Sarah Hope tells us what to expect from this years installment of Shark Week.

Stock up on Ramen Noodle soup. Cancel all of your plans. Skip work. Don’t leave your couch. It’s here: Shark Week 2014. Shark Week, the popular summer television event on the Discovery Channel, began as a series of purely educational filler programming, airing in mid-summer when we’d all rather be outside anyway. Now, it is a widespread media phenomenon complete celebrity endorsements and hoax promotions. Shark Week 2013 was watched by more than 53 million people. As the legend has it, Shark Week began when someone scribbled the idea on a cocktail napkin at a bar in 1987. That’s where all great ideas come from, right?
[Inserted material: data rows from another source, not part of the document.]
Calculated properties

## homogeneous gas reaction in which RhCl(PF3)2 and AlH3 swap ligands to yield RhH(PF3)2 and AlH2Cl
ωB97X-D3(BJ) results
Rh-H distance (new bond in the first product): 1.63 Å
Rh-H Mayer bond order (new bond in the first product): 0.71
Hirshfeld charge on the Rh in the first product: 0.07 e
Al-Cl distance (new bond in the second product): 2.10 Å
Al-Cl Mayer bond order (new bond in the second product): 1.18
Hirshfeld charge on the Al in the second product: 0.52 e

## bond-breaking step NH<sub>3</sub>* → NH<sub>2</sub>* + H* on fluorine-precovered molybdenum (110), 7.1 F nm⁻², slab area 1.12 × 10⁻¹⁴ cm² per cell
RPBE//rev-vdW-DF2 results
remark: not checked against measurements
reaction energy (each species adsorbed separately): -0.14 eV

## 4H-SiC (space group P63mc), B on C's site next to a vacancy of C, 4H polytype, charge +1, on the C site with 4 Si at 1.89 Å
r2SCAN results
Bader charge of Si (one atom 3.3 Å from the defect's centre, the higher in value of 2 sorts there): 2.54 e
Bader charge of C (mean over 2 atoms 3.4 Å from the defect's centre): -2.71 e
Bader charge of C (mean over 2 atoms 4.0 Å from the defect's centre): -2.71 e
Bader charge of C (one atom 4.1 Å from the defect's centre): -2.71 e
Bader charge of C (one atom 4.6 Å from the defect's centre): -2.71 e

## H interstitial in amorphous InGaZnO<sub>4</sub> (cooling rate 3 K/ps), N = 168 atoms, sample 3
HSE06 results
remark: a learned potential made the glass; the activation energy is too high, to judge by measurements
long-range migration barrier from the deepest site (charge +1): 1.12 eV

## 10-cation-layer rutile (P42/mnm) TiO<sub>2</sub>(001) slab in vacuum, uncapped, biaxial strain: -2%
r2SCAN+rVV10 results
remark: this method missed its lab check
change from the bulk in the spacing between cation layers 7 and 8 (counted from the face with the higher vacuum level): -28.1 %
change from the bulk in the spacing between cation layers 8 and 9 (counted from the face with the higher vacuum level): 39.4 %
change from the bulk in the spacing between cation layers 9 and 10 (counted from the face with the higher vacuum level): -44.9 %

## hydroxylated monoclinic ZrO2(-111), with 4.5 bridging OH per nm², reaction O-H* + Hf(NMe2)4 → O-Hf(NMe2)3* + HNMe2 (Hf(NMe2)4 = tetrakis(dimethylamido)hafnium) at a full inhibitor layer of butanal (bound by butanal + H* → C4H9O*; 3.0 per nm²), 1.33 nm² cell
r2SCAN+rVV10 results
remark: not checked against measurements; the separated products may be too high
reaction energy (from the separated reactants to the separated products): -0.94 eV

## the gas-phase dissociation Ru(NH2)3 → Ru(NH2)2 + NH2
PBE0-D3(BJ)//ωB97X-D3(BJ) results
remark: not checked against measurements; a ground state's spin is unsure
bond dissociation energy at 0 K: 3.29 eV

## wurtzite ZnO containing 33.3 at.% calcium relative to total cations, no applied stress, one quasirandom Zn<sub>32</sub>Ca<sub>16</sub>O<sub>48</sub> supercell, single-domain homogeneous reversal by way of the h-BN-type structure
LDA results
remark: not checked against measurements
switching barrier: 54.5 meV per formula unit
energy of the reversed state relative to the start, with the dopants left in place: -1.1 meV per formula unit
spontaneous polarization (half the charge switched along c): 67.5 μC/cm²

## clean Ir(111) surface after uptake of 7.9 F atoms/nm², reaction HF(g) → F(surface) + 1/2 H2(g), periodic surface cell, 0.76 nm² in area
r2SCAN+rVV10 results
remark: this method missed its lab check
mean reaction energy (from zero up to this coverage): 0.19 eV

## Lu<sub>3</sub>Ni<sub>2</sub>Ge<sub>3</sub> (space group Cmcm, #63), structure optimized with r2SCAN, axes chosen so that c > b > a
PBEsol results
ballistic conductance per area (across the (001) plane): 0.201 ×10¹⁵ S/m²
ballistic conductance per area (across the (100) plane): 0.325 ×10¹⁵ S/m²
ballistic conductance per area (across the (010) plane): 0.274 ×10¹⁵ S/m²
ballistic conductance per area (across the (110) plane): 0.318 ×10¹⁵ S/m²
ballistic conductance per area (across the (101) plane): 0.315 ×10¹⁵ S/m²
ballistic conductance per area (across the (011) plane): 0.251 ×10¹⁵ S/m²

## OH-terminated amorphous SiO<sub>2</sub> (4.1 OH nm⁻²), reaction O-[C4H12NSi]* + Hf(MeCp)2Me(OMe) → O-Hf(MeCp)2(OMe)* + [C4H12NSi]Me (Hf(MeCp)2Me(OMe) = methoxo(methyl)bis(methylcyclopentadienyl)hafnium) at a full inhibitor layer of bis(dimethylamino)dimethylsilane (bound by SiMe2(NMe2)2 + H* → SiC4H12N* + C2H7N; 2.1 per nm²), less one molecule per cell,, 1.45 nm² of surface per supercell
rev-vdW-DF2//r2SCAN+rVV10 results
remark: not checked against measurements; one patch of a glass that a learned potential made; the reference layer relaxed to a lower form; the slab has a lower form
reaction energy (from the separated reactants to the adsorbed products): 0.03 eV
reaction energy (from the separated reactants to the separated products): -0.21 eV

## gaseous AlMe3(PH3), name: trimethyl(phosphine)aluminium
ωB97M-V//ωB97X-D3(BJ) results
C 2p share of the orbital emptied by vertical ionization: 77 %
Al 3p share of the orbital emptied by vertical ionization: 9 %
H 1s share of the orbital emptied by vertical ionization: 7 %
C 2s share of the orbital emptied by vertical ionization: 5 %
root-mean-square radius of the orbital emptied by vertical ionization: 2.0 Å

## ferroelectric orthorhombic hafnium dioxide, Zr dopant on a Hf site (Zr<sub>Hf</sub>)
r2SCAN results
distance from the Zr atom to its nearest neighbour, O (charge -4): 2.09 Å
displacement of the Zr atom from the lattice site (charge -4): 0.46 Å

## Cu(111) + adatom, reaction Cu(CH3COO)* + CH3COOH(g) → Cu(CH3COO)2* + 0.5 H2(g) at the added Cu atom (originally bonded to 3 Cu), periodic surface cell, 1.37 nm² in area
RPBE//r2SCAN+rVV10 results
remark: not checked against measurements
reaction energy of the ligand's uptake: 0.43 eV

## alpha-ThSi2-type lanthanum disilicide, single-crystalline, (101) top surface, I ∥ [010], specularity parameter p = 0 at all surfaces
r2SCAN + a Boltzmann size-effect model results
remark: not checked against measurements; its bulk resistivity comes from a calculation that missed its lab check
thin-film resistivity at 295 K (5 nm thick): 34.1 μΩ cm
thin-film resistivity at 295 K (10 nm thick): 28.2 μΩ cm
thin-film resistivity at 295 K (20 nm thick): 25.0 μΩ cm

## amorphous In-Ga-Zn-O (In:Ga:Zn = 3:2:1), O atom (bonded to 3 In and 1 Ga; 3.89 Å from the defect) at interstitial H (charge -1; as H on metal; nearest metals In at 1.9 Å, In at 1.9 Å, Zn at 2.7 Å, In at 3.2 Å and In at 3.3 Å)
r2SCAN results
remark: not checked against measurements; a learned potential made the glass; usually not the lowest form at this charge; without the cell's charged background, about 0.2 eV higher per unit of positive charge; with the core hole its sign may differ
initial-state O 1s binding-energy shift (relative to its element's mean in the defect-free film): -0.18 eV
initial-state O 1s binding-energy shift (relative to the same atom without the defect): -0.21 eV

## solid-phase BBr<sub>3</sub>, crystal of discrete molecules packed in P63/m, 2 f.u. in the primitive cell
rev-vdW-DF2 results
mean B-Br bond length: 1.911 Å
shortest intermolecular Br-Br contact: 3.78 Å
shortest intermolecular Br-B contact: 4.12 Å

## diamond cubic elemental silicon (space group Fd-3m, #227), Zn-Ge pair (Zn<sub>Si</sub>–Ge<sub>Si</sub>), charge 0, spin 1, about Cs symmetry, nucleus: Si with 1 Zn at 2.33 Å and 3 Si at 2.34 Å, 3.98 Å from the atom with the most spin
DD-PBE0 on HSE06 geometries results
remark: the ground state is unsure
net spin on the atom (in its Voronoi cell): 0.015 electrons

## YAg<sub>2</sub> (space group I4/mmm, #139), structure optimized with r2SCAN
r2SCAN + Boltzmann transport with a constant mean free path results
remark: not checked against measurements
transverse orbital magnetoresistance Δρ/ρ (averaged over three axes, with field times mean free path at 100 T nm): 0.60 %
transverse orbital magnetoresistance Δρ/ρ (averaged over three axes, with field times mean free path at 1000 T nm): 24 %
longitudinal orbital magnetoresistance Δρ/ρ (averaged over three axes, with field times mean free path at 100 T nm): 0.30 %
longitudinal orbital magnetoresistance Δρ/ρ (averaged over three axes, with field times mean free path at 1000 T nm): 14 %

## reaction VF<sub>5</sub>⁺(g) → VF<sub>4</sub>(g) + F⁺(g)
ωB97M-V//ωB97X-D3(BJ) results
remark: not checked against measurements; a structure keeps a stray imaginary mode
dissociation energy at 0 K: 6.85 eV

## aqueous cleavage of the Si-H bond of Si(OSiH3)2(SiH3)-H (a cluster model of silicon's native oxide) by water, in neat water with 3 additional explicit waters, associative route
ωB97M-V/SMD//B3LYP-D4 results
remark: this method missed its lab check
Gibbs energy barrier at 25 °C (largest rise from the reactants or any minimum reached first): 95.6 kJ/mol
log10 of the Eyring rate per bond in s⁻¹ (25 °C, in pure water): -4.0

## amorphous Si3N4 with 4.3 NH2 and 4.3 NH per nm², reaction [C5H7O2]* + Ru(PhEt)(Et-chd) → [C5H7O2]Ru(PhEt)* + Et-chd (Ru(PhEt)(Et-chd) = (1-ethyl-1,4-cyclohexadiene)(ethylbenzene)ruthenium) at a full inhibitor layer of acetylacetone (enol) (bound by Hacac + NH2* → C5H7O2* + NH3; 3.4 per nm²), 1.16 nm² cell
rev-vdW-DF2//r2SCAN+rVV10 results
remark: not checked against measurements; from a constrained structure, not a true saddle; its edge-sharing tetrahedra may be unusually reactive; one patch of a glass that a learned potential made; the products lie above the transition state; the slab has a lower form
transition-state energy (relative to the separated reactants): 1.40 eV

## Ru(0001), with a quarter layer of O in hcp hollows (2×2), surface Ru atom (bonded to H and 9 Ru, and to Si of the adsorbate; 1.1 Å below the adsorbate-free surface's top heavy atom) beside reacted SiH2I2 (split into HISi (on O and Ru), H (on Ru) and I (on Ru)), coverage 0.99 per nm²
RPBE ΔSCF on r2SCAN+rVV10 geometries results
remark: its lab check passed, but had no case like this; other products may be lower
core-level Ru 3d5/2 binding energy (from the Fermi level, calibrated to one measured line): 279.73 eV
core-level Ru 3d5/2 binding-energy shift (relative to the substrate's own line): -0.27 eV

## the gas-phase dissociative ionization e⁻ + GeH3(OMe) → GeH3⁺ + OCH3 + 2 e⁻
PBE0-D3(BJ)//ωB97X-D3(BJ) results
remark: not checked against measurements
thermochemical threshold energy at 0 K: 11.50 eV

On July 17, 1988, the series premiered with a special titled Caged in Fear, about the dangerous job of climbing into a cage and plunging into the sea to visit with the ocean’s most vicious creatures. A decade earlier, Jaws had taught pop culture audiences that sharks were pure evil. The reputation stuck, and so did our fascination. Twenty-seven years later, Discovery’s Shark Week is the longest running television event in history. Discovery declared Shark Week the “King of Summer” in this year’s ridiculous promo, which features actor Rob Lowe waterskiing on the backs of two sharks, while a mermaid clings to his leg and other sharks and sea life fly through the air around him. It is set to the epic track “2808” by UK dubstep artist Nero. Discovery is clearly taking some queues in tone and humor from its sister phenomenon, SyFy’s Sharknado – making sharks ridiculous since 2013. Sharknado 2: The Second One premiered on July 30. Coincidence? I think not.